Problems to solve:
1. List the three things across which the memory caches can be spread, according to the text on indexing and search hardware.
2. Use the text on indexing and search hardware to answer these questions.
(a) What will the WWW servers be told?
(b) What is needed right now to get an initial setup going?
(c) Which two layers are said to need plenty of hardware?

Text segment:

........

We can break up the access anyway we want - it really doesn't matter.  
We can have "rulesets" that the  compute machines use to determine their 
"scope" of search, and the WWW servers will be told which compute 
machines have which scopes.  This gives us the ability to spread the 
memory caches across scopes, machines, and the index as a whole, still 
using cheap hardware.

>Priorities: We need to determine how to allocate resources. With the money
>that we get, certain percentages can be allocated to certain places. But
>how should this be done? The Computer and Master layers will need plenty of
>hardware, but which may be more important? Is indexing more important than
>searching may be what that last question comes down to. And this applies
>for all layers. Which need more and/or better hardware?
>  
>
This is going to be interesting.  I think we'll have to attack this one 
day at a time.  Right now, we need disk space, and a few machines to use 
to get an initial setup going.  Once we start indexing full-time, we'll 
need LOTS of disk space, and several machines for disk servers.  As we 
get a larger index, we'll want to add compute and WWW machines, so we 
can support the increasing number of searches that we'll be getting.  It 
will hit a break point, where suddenly many people know about us, and 
use us, yet we're still small and growing, so we'll be at a critical 
time.  Hopefully I can score some good hardware deals with a few vendors 
before that happens.

>--------------------------------------------------------------------------
>
>Alright, now in that last section, I mostly raised questions. Now I'm
>going to see what I can come up with for answers.
>
>First, answers to questions on the interaction of masters with indexer
>clients, where I asked how many indexers each master could handle at a
>time. Here, I model the system and come up with a little notation in order
>to help us quantify everything and come up with some numbers that will be
>useful in the overalldesign of the system.
>
>Let's define some variables first.

........

Source data:
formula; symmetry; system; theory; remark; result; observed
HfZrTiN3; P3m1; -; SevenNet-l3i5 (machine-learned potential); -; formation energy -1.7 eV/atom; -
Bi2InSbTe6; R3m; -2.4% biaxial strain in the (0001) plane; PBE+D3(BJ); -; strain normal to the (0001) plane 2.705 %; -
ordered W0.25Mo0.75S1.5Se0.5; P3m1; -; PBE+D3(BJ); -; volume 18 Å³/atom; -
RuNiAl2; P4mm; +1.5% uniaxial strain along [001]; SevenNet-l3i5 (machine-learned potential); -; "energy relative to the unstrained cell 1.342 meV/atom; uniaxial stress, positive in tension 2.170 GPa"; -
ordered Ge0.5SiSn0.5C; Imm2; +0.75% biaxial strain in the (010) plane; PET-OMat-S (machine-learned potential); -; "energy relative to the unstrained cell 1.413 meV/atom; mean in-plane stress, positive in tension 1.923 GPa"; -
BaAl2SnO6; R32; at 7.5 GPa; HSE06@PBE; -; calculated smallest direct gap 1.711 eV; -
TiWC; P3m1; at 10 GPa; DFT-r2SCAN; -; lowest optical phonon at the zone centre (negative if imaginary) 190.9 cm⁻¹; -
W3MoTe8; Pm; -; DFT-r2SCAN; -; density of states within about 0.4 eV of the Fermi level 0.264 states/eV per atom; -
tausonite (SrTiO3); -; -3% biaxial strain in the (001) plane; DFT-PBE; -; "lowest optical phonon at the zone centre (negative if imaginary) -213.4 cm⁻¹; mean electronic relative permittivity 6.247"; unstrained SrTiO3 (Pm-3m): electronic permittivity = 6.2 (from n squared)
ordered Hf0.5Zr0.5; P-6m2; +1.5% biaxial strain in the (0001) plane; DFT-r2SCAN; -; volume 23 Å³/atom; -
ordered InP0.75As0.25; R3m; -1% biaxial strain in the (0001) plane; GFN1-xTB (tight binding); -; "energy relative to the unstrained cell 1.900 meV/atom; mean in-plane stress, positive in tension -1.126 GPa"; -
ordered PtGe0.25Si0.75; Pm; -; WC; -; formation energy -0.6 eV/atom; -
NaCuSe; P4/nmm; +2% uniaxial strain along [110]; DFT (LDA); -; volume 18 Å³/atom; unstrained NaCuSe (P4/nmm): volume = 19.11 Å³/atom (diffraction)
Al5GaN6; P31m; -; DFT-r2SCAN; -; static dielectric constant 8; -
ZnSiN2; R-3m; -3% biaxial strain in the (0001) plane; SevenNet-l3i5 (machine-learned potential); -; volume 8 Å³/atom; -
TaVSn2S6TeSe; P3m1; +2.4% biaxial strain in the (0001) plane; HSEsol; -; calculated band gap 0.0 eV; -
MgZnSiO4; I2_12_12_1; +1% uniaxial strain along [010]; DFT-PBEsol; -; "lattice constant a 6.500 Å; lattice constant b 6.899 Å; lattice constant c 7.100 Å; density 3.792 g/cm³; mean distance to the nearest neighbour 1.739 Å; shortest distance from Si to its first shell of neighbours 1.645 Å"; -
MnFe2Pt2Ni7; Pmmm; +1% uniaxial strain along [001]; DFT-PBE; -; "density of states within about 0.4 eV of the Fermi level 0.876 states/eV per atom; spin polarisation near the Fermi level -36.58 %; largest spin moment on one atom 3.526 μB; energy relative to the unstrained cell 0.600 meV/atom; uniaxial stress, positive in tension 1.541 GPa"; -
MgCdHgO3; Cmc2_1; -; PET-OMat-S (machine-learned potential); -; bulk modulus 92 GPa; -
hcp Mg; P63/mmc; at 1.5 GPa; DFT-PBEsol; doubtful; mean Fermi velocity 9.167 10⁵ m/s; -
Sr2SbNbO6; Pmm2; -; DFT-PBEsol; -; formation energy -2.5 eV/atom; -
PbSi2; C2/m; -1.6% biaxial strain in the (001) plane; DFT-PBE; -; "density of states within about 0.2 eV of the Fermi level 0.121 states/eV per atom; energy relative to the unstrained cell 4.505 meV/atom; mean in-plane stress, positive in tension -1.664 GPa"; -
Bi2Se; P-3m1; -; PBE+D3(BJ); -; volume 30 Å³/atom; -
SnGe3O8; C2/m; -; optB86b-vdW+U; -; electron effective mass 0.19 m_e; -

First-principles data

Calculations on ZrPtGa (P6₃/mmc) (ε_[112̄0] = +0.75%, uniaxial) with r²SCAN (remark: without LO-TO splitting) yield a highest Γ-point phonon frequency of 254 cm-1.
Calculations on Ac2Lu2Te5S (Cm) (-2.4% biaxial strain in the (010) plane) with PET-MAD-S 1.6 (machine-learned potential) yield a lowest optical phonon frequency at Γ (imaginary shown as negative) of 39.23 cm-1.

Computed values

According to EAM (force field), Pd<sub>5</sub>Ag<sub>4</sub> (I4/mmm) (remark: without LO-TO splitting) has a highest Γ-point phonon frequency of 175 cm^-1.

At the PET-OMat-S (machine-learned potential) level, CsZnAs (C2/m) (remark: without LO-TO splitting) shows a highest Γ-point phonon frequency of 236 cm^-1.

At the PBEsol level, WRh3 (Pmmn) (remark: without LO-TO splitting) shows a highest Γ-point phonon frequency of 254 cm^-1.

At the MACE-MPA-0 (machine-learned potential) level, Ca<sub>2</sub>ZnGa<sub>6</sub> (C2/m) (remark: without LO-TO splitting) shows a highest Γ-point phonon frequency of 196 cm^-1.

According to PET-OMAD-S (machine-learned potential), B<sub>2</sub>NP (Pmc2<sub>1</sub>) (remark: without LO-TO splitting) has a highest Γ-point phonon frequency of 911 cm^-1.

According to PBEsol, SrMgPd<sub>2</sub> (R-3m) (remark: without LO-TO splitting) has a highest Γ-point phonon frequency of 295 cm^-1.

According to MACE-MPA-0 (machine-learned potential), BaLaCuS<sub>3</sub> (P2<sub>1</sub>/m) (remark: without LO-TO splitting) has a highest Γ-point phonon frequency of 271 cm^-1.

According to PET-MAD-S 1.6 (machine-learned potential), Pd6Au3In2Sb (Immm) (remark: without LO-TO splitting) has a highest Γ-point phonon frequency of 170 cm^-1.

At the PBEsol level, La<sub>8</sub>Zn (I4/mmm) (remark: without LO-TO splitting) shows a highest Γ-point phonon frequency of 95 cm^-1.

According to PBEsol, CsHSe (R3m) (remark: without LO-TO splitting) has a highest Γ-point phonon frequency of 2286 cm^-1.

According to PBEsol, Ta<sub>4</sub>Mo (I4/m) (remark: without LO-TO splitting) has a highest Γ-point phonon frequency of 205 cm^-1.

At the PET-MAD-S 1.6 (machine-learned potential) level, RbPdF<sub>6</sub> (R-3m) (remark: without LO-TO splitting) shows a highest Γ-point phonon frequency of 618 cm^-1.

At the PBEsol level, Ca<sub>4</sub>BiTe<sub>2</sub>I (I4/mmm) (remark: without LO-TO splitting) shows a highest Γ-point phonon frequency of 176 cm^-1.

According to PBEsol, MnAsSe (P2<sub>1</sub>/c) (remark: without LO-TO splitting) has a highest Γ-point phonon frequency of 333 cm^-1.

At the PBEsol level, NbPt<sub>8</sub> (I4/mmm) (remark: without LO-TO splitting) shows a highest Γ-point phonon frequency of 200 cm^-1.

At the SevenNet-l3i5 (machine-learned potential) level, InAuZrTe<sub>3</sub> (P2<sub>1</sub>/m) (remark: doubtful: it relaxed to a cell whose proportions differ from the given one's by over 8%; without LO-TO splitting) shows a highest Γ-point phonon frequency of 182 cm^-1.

........

Results by task:
1.
- scopes
- machines
- the index as a whole

2.
(a) Which compute machines have which scopes.
(b) Disk space and a few machines to use.
(c) The Computer and Master layers.